The woman you’re truly looking for will be impossible to find.
She’s out there no doubt, and she’s everywhere you’ve been, are now or will ever go.
Our habit is to seek, gain wisdom from and practice surrender, while focusing on what we love. Yet she remains away—apart. Distant from us. We wonder about her at night. What she might look like. Her scent. What’s she’s thinking right now.
Overlooking the obvious, far more than we realize, because we’re too busy scattering our attention about, toward all the pretty distractions, ever-tempting us to stray and continue wandering. How many times have I walked right past you?
Your hair, shimmering in the daylight as you study every word and sentence while enjoying your favorite tea. Completely immersed in your silent, yet chaotic world. Eyes that glimmer and speak untold stories that would mystify me. Your curves, because I notice everything. Your essence, how you make me feel is what I’m learning to trust.
Separating how I feel and which emotions have consumed me, triggering the same-old responses rather than inspiring new wakeful interactions with someone. I shed these pent-up emotions and thoughts as though they are what’s blinding me.
Then I see you again. Out there living your life, living out your dream. Sometimes we steal a glance and other times it’s as though we’re missing the key. Countless times we’ve passed one another by and all I had to do was get your attention, say hello and just see.
Make a fool out of myself, perhaps show some vulnerability. Disarm myself. Share something funny, or witty. Realizing now that your guard might be up too and that we’re all a little shy sometimes, definitely self-conscious and biased toward things.
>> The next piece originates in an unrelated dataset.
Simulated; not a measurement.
{"material": "amorphous Al₀.₇Si₀.₃O₁.₆₅ on InAlAs₂", "family": "amorphous insulators on silicon, germanium and other cubic channels", "design": {"channel": "InAlAs2", "host": "Al", "guest": "Si", "share": 0.3, "nitrogen": 0}, "what": "one periodic stack of amorphous Al₀.₇Si₀.₃O₁.₆₅ and InAlAs₂(001), with two interfaces", "formula": "Al68In24As40O116Si19", "method": "A stack is periodic, with two abrupt interfaces on InAlAs₂(001), and has no native oxide, interlayer, hydrogen or fixed charge. Both of the channel's faces end in Al and In. The insulator has just enough extra anions to take the electrons of the faces' cut bonds. The channel is an unstrained, ordered cell of eight atoms, and not a random alloy. The insulator was melted and quenched between the faces by the learned potential PET-MAD, with every mass set to 25 u, under restraints that keep the channel whole, its back bonds free of anions, the anions apart and the film unpolarised. Then r²SCAN relaxed it for up to about eight steps at one k-point, with the channel's inner planes held, and lined up the two sides by the potentials at their atoms. The insulator's edges are medians over 6 cells of the glass alone, which PET-MAD quenched and r²SCAN relaxed. They are from PBE0 with 1/ε∞ of exact exchange, in one snapshot of PET-MAD's zero-point and 300 K vibrations. The channel's edges are HSE06's at r²SCAN's lattice, with the valence edge raised as spin–orbit coupling raises r²SCAN's. The code is our DFT code, but for the channel's lattice and spin–orbit shift and the glass's ε∞, which are VASP's.", "check_against_measurements": {"summary": "This method failed its check, against internal photoemission from one group on 12 channels and photoemission from seven groups on silicon. Between channels, a change in the insulator's conduction edge over the channel's valence edge was 0.68 eV off (root mean square), where 0.5 was allowed and predicting no change gives 0.70. A change of insulator was 0.69 eV off for electrons, against 0.64, and 0.87 for holes, against 0.92. Without silica, both were about twice as far off as predicting no change. Against internal photoemission, the conduction edges of insulators other than silica lay 0.5 eV too low on silicon, on average, and 0.5 eV too high on germanium. Barriers for holes were 0.7 eV too high on average, and Al₂O₃'s and HfO₂'s on silicon 0.9 to 2.3 eV too high. Nine of the alloy channels weren't compared, SiGe among them. The channel's gap, which the barrier for electrons subtracts, is unchecked, as are the density, the permittivity and the bonds.", "properties":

Yet, we liberate ourselves of what binds and suddenly it becomes a little more clear: that you are everywhere I am and I am here with you too. So it makes it easier to be alone while you commence this particular chapter of your life. I’m doing the same, writing it as I go and perhaps we’ll be in a future chapter together too.
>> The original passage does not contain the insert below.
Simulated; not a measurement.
{"formula": "Th3Ni5", "space_group": "P-62m", "property": "optical response and colour of a metal", "method": {"name": "r²SCAN", "program": "dft", "known_error": "In our tests on 21 metals, its reflectance near 633 nm missed the measured one by 4 percentage points in the median, but by 19 to 28 in copper, TiN and AuAl₂, and in an earlier test by 38 in VN."}, "notes": ["The spectrum is that of independent particles, without local fields or spin–orbit coupling. The free electrons' damping isn't calculated, but taken as 0.1 eV. The transitions between bands are smeared by 0.1 eV, and their lifetimes, which would smooth peaks and dips, are left out.", "A reflectance is a flat surface's at normal incidence, and the colour is that of its mirror reflection in daylight. They and ε are means over polarisations. The film is free-standing and has that mean ε, and the sunlight is AM1.5G. The sphere is far smaller than the wavelength, and a value for a range is a mean over photon energy.", "The lowest plasmon is taken as the first energy at which ε₁ rises through zero with an ε₂ under 2, or under 5 if that zero is sharp. The strongest peak of energy loss can lie far higher. Over 8 eV ε₁ often grazes zero, so the plasmon can be many eV wide, and another zero could have counted. Its energy hasn't been tested against measurement."], "values": {"unscreened_plasma_energy_of_free_electrons_eV": 3.53, "least_unscreened_plasma_energy_over_polarisations_eV": 3.18, "polarisation_of_plasmon_and_onset": "along c", "lowest_plasmon_eV": 13.5, "interband_onset_eV": null, "reflectance_percent": {"450 nm": 54, "550 nm": 56, "633 nm": 53, "650 nm": 53}, "permittivity_at_633_nm": {"ε1": 5.1, "ε2": 22}, "interband_ε2": {"0.5 eV": 102, "0.75 eV": 41, "1 eV": 40, "1.25 eV": 31, "1.5 eV": 24, "2 eV": 22, "3 eV": 19, "5 eV": 11}, "colour_CIELAB": {"L*": 79, "a*": -1, "b*": 0, "C*": 2}, "sunlight_absorbed_by_an_opaque_piece_percent": 41, "daylight_through_a_10_nm_film_percent": 18, "width_of_hyperbolic_range_eV": 0.0, "absorption_of_a_small_sphere_in_water_um2_per_um3": {"400 to 700 nm": 12, "700 to 1350 nm": 5.0}, "mean_interband_ε2_from_800_to_2500_nm": 41}, "structure": {"cell": {"a": 6.658, "c": 3.819}, "sites": [["Th", "3f", 0.3512, 0, 0], ["Ni", "2d", "1/3", "2/3", 0.5], ["Ni", "3g", 0.7721, 0, 0.5]], "relaxed_in": "r²SCAN", "starting_structure": "a guess, made by putting other elements into another crystal's structure, and relaxing or resizing it with learned potentials"}, "ground_state": {"method": "r²SCAN", "program": "dft", "energy_above_hull_meV_per_atom": 1, "magnetic_order": "none"}, "notes_on_the_results": {"notes": ["The free electrons' plasma energy is 3.53 eV (3.2 across c and 4.1 along c). The plasmon is given for light polarised along c, where the crystal conducts best. That polarisation's ε₁ first rises through zero at 0.70 eV, but with an ε₂ of 35 that is too damped to count as a plasmon. The lowest zero that is sharp, or has little loss, is the plasmon at 13.50 eV.", "For light polarised along c, the ε₂ of the transitions between bands is already over 1 at 0.3 eV, the lowest energy that is looked at, so no onset is given. A clear window, in which it stays under 1 just above the plasmon, is looked for only where the plasmon lies under 5 eV.", "At 633 nm, depending on the polarisation, it reflects 52% across c and 54% along c, a contrast of 2 points.", "The absorption of a small sphere of it in water has no strong, clear peak between 0.5 and 5 eV, but rises to 47 μm² per μm³ by 5 eV. The sphere's plasmon needs ε₁ near −3.5 and a small ε₂.", "From 0.71 eV to 1.23 eV, ε₁ is negative for one polarisation and positive for another, and that is the widest of several such stretches. But to count as hyperbolic it has to be larger in size than ε₂ in both, and no such range is 0.05 eV wide. Within that stretch it comes nearest at 0.84 eV, where ε is −17 + 45i across c and 16 + 43i along c."]}, "run_times": {"this_property": ["r²SCAN single point with independent-particle optics (8 atoms, 539 k-points, 170 bands, k·p interpolation between the k-points): 3.2 min on 4 vCPUs (Intel Xeon)."]}}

Just to connect, takes courage and be as authentic as possible, which means remaining brutally honest with ourselves and what needs or wants we wish to have met. I adorned myself for too long, wearing masks that would never serve any real purpose or fulfillment and realize that standing naked is what’s truly natural, personally.
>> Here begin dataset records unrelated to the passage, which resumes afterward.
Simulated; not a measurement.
{"formula": "GdHTe", "space_group": "P-6m2", "property": "orbital make-up of the electronic states", "method": {"name": "r²SCAN, with Löwdin's projections of the states", "program": "our DFT code", "known_error": "In our tests on 61 crystals, our DFT code and VASP agreed within 0.05 eV on a centre and 1 point on a share nine times in ten, but another choice of orbitals often changes a share by 10 to 60% of itself, and typically moves a centre by 0.1 eV, or by 0.3 for an early metal's d and 0.7 for a metal's p."}, "notes": ["Our DFT code projects the states on free atoms' orbitals, made orthogonal by Löwdin's method, and our own script averages over energy, so counts and shares are approximate.", "A shell's centre is the mean energy of the middle 80% of its filled states, over all its element's atoms, and its marks are the means around their 10% and 90% points. Its count includes its share of the bonds, so a formally empty shell has one too.", "r²SCAN puts Gd's filled 4f states about 3 eV too high, and its empty ones too low.", "Energies are from the valence-band top, and states are counted down to −12 eV, or −17 for Gd 5d, Te 5s and Te 5p. A shell may have gaps between its marks, so its centre is a mean and needn't be a level. Weight in a distant band can pull a mark far out, and the centre too.", "The shares of the highest filled and the lowest empty state are means over any states that are degenerate with them. Those within 0.3 eV can differ, since a flatter band nearby can outweigh that state.", "The rest of the states lies in shells that aren't named, such as most elements' outer s, or in no orbital, as between the atoms. Most metals' empty p shells aren't projected on, so their neighbours' counts and shares take in part of that weight.", "The d shell of Gd is wide enough to take in part of the neighbours' states, so its weight in the filled states can be too high.", "These states are calculated without spin–orbit coupling, which would split Gd 4f and Te 5p.", "The remaining notes are on the crystal's structure and ground state.", "The gap in r²SCAN is typically 20 to 30% too narrow, by our tests.", "With spin–orbit coupling a gap in r²SCAN is usually too narrow, so it needn't be nearer the real one than the gap without.", "r²SCAN can choose the wrong magnetic order, or give one to a crystal that really has none."], "structure": {"cell": {"a": 4.044, "c": 4.265}, "sites": [["Gd", "1a", 0, 0, 0], ["H", "1c", "1/3", "2/3", 0], ["Te", "1f", "2/3", "1/3", 0.5]], "relaxed_in": "r²SCAN", "starting_structure": "a calculated one, made by putting other elements into a structure from the Materials Project or the Crystallography Open Database and relaxing it with the learned potential PET-OMat"}, "values": {"filled_shells": {"Gd 5d": {"electrons_per_atom": 2.1, "centre_eV": null, "lower_mark_eV": null, "upper_mark_eV": -0.9}, "Gd 4f": {"electrons_per_atom": 7.1, "centre_eV": -4.77, "lower_mark_eV": -4.8, "upper_mark_eV": -4.7}, "H 1s": {"electrons_per_atom": 1.2, "centre_eV": -3.09, "lower_mark_eV": -4.7, "upper_mark_eV": -1.2}, "Te 5s": {"electrons_per_atom": 1.6, "centre_eV": -10.57, "lower_mark_eV": -11.0, "upper_mark_eV": -9.8}, "Te 5p": {"electrons_per_atom": 4.4, "centre_eV": -2.05, "lower_mark_eV": -4.1, "upper_mark_eV": -0.7}}, "shares_within_0.3_eV_of_the_valence_band_top_percent": {"Te 5p": 46, "H 1s": 28, "Gd 5d": 17, "Gd 4f": 8, "the rest": 2}, "shares_within_0.3_eV_of_the_conduction_band_bottom_percent": {"Gd 4f": 83, "Gd 5d": 12, "Te 5p": 1, "the rest": 3}, "shares_of_the_highest_filled_state_percent": {"Te 5p": 39, "H 1s": 37, "Gd 4f": 13, "Gd 5d": 10, "the rest": 2}, "shares_of_the_lowest_empty_state_percent": {"Gd 4f": 57, "Gd 5d": 27, "Te 5p": 3, "H 1s": 2, "Te 5s": 2, "the rest": 9}}, "ground_state": {"method": "r²SCAN", "program": "our DFT code", "energy_above_hull_meV_per_atom": 0, "magnetic_order": "antiferromagnetic"}, "notes_on_the_results": {"notes": ["Part of Gd 5d lies far down, among the s bands, which pull its lower mark down to −7.6 eV, and can pull its centre too, which comes out at −2.48 eV, so neither is given as a value."]}, "run_times": {"this_property": ["Our DFT code, r²SCAN single point with density of states (6 atoms, 147 k-points, 1,792-point k-mesh for the density of states, spin-polarised): 25 s on 16 vCPUs (Intel Xeon)."]}}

["O", 0.1269, 0.7359, 0.8052], ["O", 0.694, 0.4846, 0.9013], ["La", 0.9869, 0.9017, 0.8565], ["O", 0.2329, 0.3282, 0.6999], ["O", 0.2737, 0.5917, 0.8484], ["Mg", 0.1875, 0.1794, 0.6645], ["O", 0.8524, 0.8605, 0.696], ["O", 0.5633, 0.9082, 0.7515], ["Mg", 0.0102, 0.8529, 0.6691]]}, "definitions": "The barrier for holes is the channel's valence edge less the insulator's, and that for electrons is the insulator's conduction edge less the channel's. By our own rule, the glass's valence edge passes over one filled level for every 20 anions, which in oxides usually puts it 0.2 to 0.7 eV under the highest, and with nitrogen can put it further. Its conduction edge passes over up to as many empty levels that are spread over fewer than ten atoms.", "run_times": ["r²SCAN and HSE06 on the channel's crystal (8 atoms): 8 s on 16 vCPUs (Intel Xeon).", "melt, quench and vibrations of the glass with PET-MAD, 6 runs (126 atoms): 1,002 to 2,464 s each on 4 vCPUs (AMD EPYC, Intel Xeon).", "r²SCAN relaxation of the glass in the DFT code, 6 runs (126 atoms): 178 to 383 s each on 16 vCPUs (AMD EPYC, Intel Xeon).", "levels of the glass in the DFT code, once with HSE06 and twice with dielectric-dependent PBE0, 6 runs (126 atoms): 284 to 640 s each on 16 vCPUs (AMD EPYC, Intel Xeon).", "melt and quench of the insulator on the channel with PET-MAD, 10 runs (285 atoms): 657 to 2,538 s each on 16 vCPUs (AMD EPYC, Intel Xeon).", "r²SCAN relaxation of the stack in the DFT code, 10 runs (381 atoms): 284 to 684 s each on 16 vCPUs (Intel Xeon)."]}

MgO's was about 3 eV too low, and that of an oxide of Al and Ti 1.5 eV too high. So a change in the barrier for electrons between insulators was no better than predicting none.", "caveats": ["By our own rule, a cell is partly crystallised if its cations' strongest Bragg peak is over half a perfect crystal's. Glassy ones have 0.15 to 0.4 of it, and some lie between.", "The hybrid's gaps of these glasses can miss those of real films by about 2 eV either way. Silica's is 9.9 eV against a measured 8.9 (Afanas'ev and Stesmans, 2000), and MgO's barriers on GaN are 2.3 eV for holes and 0.1 for electrons, against a measured 1.2 and 2.8 (Supardan and colleagues, 2019)."], "quench_ps": 13.8, "partly_crystallised": false, "strongest_bragg_peak_of_the_cations": 0.283, "barriers_ev": {"electrons": 1.265, "holes": 1.34}, "r2scan_gap_at_one_k_point_ev": 1.971, "largest_force_left_ev_angstrom": 0.082, "structure_from_learned_potential": {"lattice_angstrom": [[9.567, 5.524, 0.0], [-9.567, 5.524, 0.0], [0.0, 0.0, 46.221]], "sites_fractional": [["Ga", 0.0044, 0.5, 0.6074], ["Ga", 0.1656, 0.8302, 0.6051], ["Ga", 0.0056, 0.0012, 0.608], ["Ga", 0.1685, 0.3325, 0.6097], ["Ga", 0.3343, 0.6637, 0.6104], ["Ga", 0.3401, 0.1721, 0.6072], ["Ga", 0.5095, 0.5048, 0.6066], ["Ga", 0.6688, 0.8373, 0.6071], ["Ga", 0.4966, 0.9962, 0.6069], ["Ga", 0.6703, 0.3287, 0.6035], ["Ga", 0.8381, 0.6735, 0.6057], ["Ga", 0.8382, 0.1683, 0.6064], ["N", 0.1716, 0.6645, 0.5936], ["N", 0.3324, 0.0011, 0.5932], ["N", 0.1702, 0.1696, 0.5941], ["N", 0.3362, 0.4995, 0.5955], ["N", 0.4969, 0.8279, 0.5937], ["N", 0.5067, 0.3371, 0.5921], ["N", 0.6712, 0.6728, 0.5922], ["N", 0.839, 0.0016, 0.5939], ["N", 0.6669, 0.1592, 0.5918], ["N", 0.8378, 0.5033, 0.5936], ["N", 0.0044, 0.8375, 0.5916], ["N", 0.0055, 0.3336, 0.593], ["Ga", 0.1678, 0.6658, 0.5512], ["Ga", 0.3334, 0.0005, 0.5509], ["Ga", 0.1669, 0.1673, 0.5516], ["Ga", 0.3331, 0.5001, 0.5521], ["Ga", 0.4989, 0.8318, 0.5514], ["Ga", 0.5004, 0.3339, 0.5504], ["Ga", 0.667, 0.6676, 0.5506], ["Ga", 0.8342, 0.9999, 0.5513], ["Ga", 0.6666, 0.1649, 0.5502], ["Ga", 0.8347, 0.5013, 0.5509], ["Ga", 0.0005, 0.8345, 0.5503], ["Ga", 0.0013, 0.3331, 0.5511], ["N", 0.0, 0.5, 0.537], ["N", 0.1667, 0.8333, 0.537], ["N", 0.0, 0.0, 0.537], ["N", 0.1667, 0.3333, 0.537], ["N", 0.3333, 0.6667, 0.537], ["N", 0.3333, 0.1667, 0.537], ["N", 0.5, 0.5, 0.537], ["N", 0.6667, 0.8333, 0.537], ["N", 0.5, 0.0, 0.537], ["N", 0.6667, 0.3333, 0.537], ["N", 0.8333, 0.6667, 0.537], ["N", 0.8333, 0.1667, 0.537], ["Ga", 0.0, 0.5, 0.4946], ["Ga", 0.1667, 0.8333, 0.4946], ["Ga", 0.0, 0.0, 0.4946], ["Ga", 0.1667, 0.3333, 0.4946], ["Ga", 0.3333, 0.6667, 0.4946], ["Ga", 0.3333, 0.1667, 0.4946], ["Ga", 0.5, 0.5, 0.4946], ["Ga", 0.6667, 0.8333, 0.4946], ["Ga", 0.5, 0.0, 0.4946], ["Ga", 0.6667, 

to 55 s each on one shared H100.", "search for poses with the learned potential PET-MAD-S 1.6.0 and D3 (110 atoms): 451 s on 16 vCPUs (Intel Xeon).", "r²SCAN+rVV10 relaxation, with the learned potential PET-MAD choosing the steps, 6 runs (104 to 110 atoms): 124 to 1,114 s each on 16 vCPUs (AMD EPYC, Intel Xeon).", "r²SCAN+rVV10 single point, with a search for lower electronic states, 5 runs (104 to 110 atoms): 737 to 2,547 s each on 16 vCPUs (AMD EPYC, Intel Xeon).", "r²SCAN+rVV10 relaxation of a molecule in the DFT code, with the learned potential PET-MAD choosing the steps (6 atoms): 22 s on 8 vCPUs (AMD EPYC).", "r²SCAN+rVV10 single point of a molecule in the DFT code, with a search for lower electronic states (6 atoms): 31 s on 8 vCPUs (AMD EPYC).", "search for the step's paths with the learned potential PET-MAD and D3(BJ), 2 runs (110 atoms): 1,805 to 3,631 s each on 16 vCPUs (AMD EPYC, Intel Xeon).", "r²SCAN+rVV10 search for saddles and their ends in the DFT code, with the learned potential PET-MAD choosing the steps (110 atoms): 12,943 s on 32 vCPUs (Intel Xeon).", "rev-vdW-DF2 single point of a molecule in the DFT code, with a search for lower electronic states (6 atoms): 42 s on 8 vCPUs (Intel Xeon).", "optB88-vdW single point of a molecule in the DFT code, with a search for lower electronic states (6 atoms): 40 s on 8 vCPUs (Intel Xeon).", "RPBE single point of a molecule in the DFT code, with a search for lower electronic states (6 atoms): 15 s on 8 vCPUs (Intel Xeon).", "rev-vdW-DF2 single point, with a search for lower electronic states, 2 runs (104 to 110 atoms):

A wild wolf cannot be trained. Only once it has been domesticated, will its offspring be susceptible to obedience. I mention this because the fire consuming me from within is ravaging my thoughts and feelings as we speak. What was me, will not always remain. What I am today, is just a human, set free.
Are you out there? Breaking out? Running free? If you are, perhaps our paths will cross and we can mingle as two humans, embodying heart, mind and spirit—awakened companions determined to meet.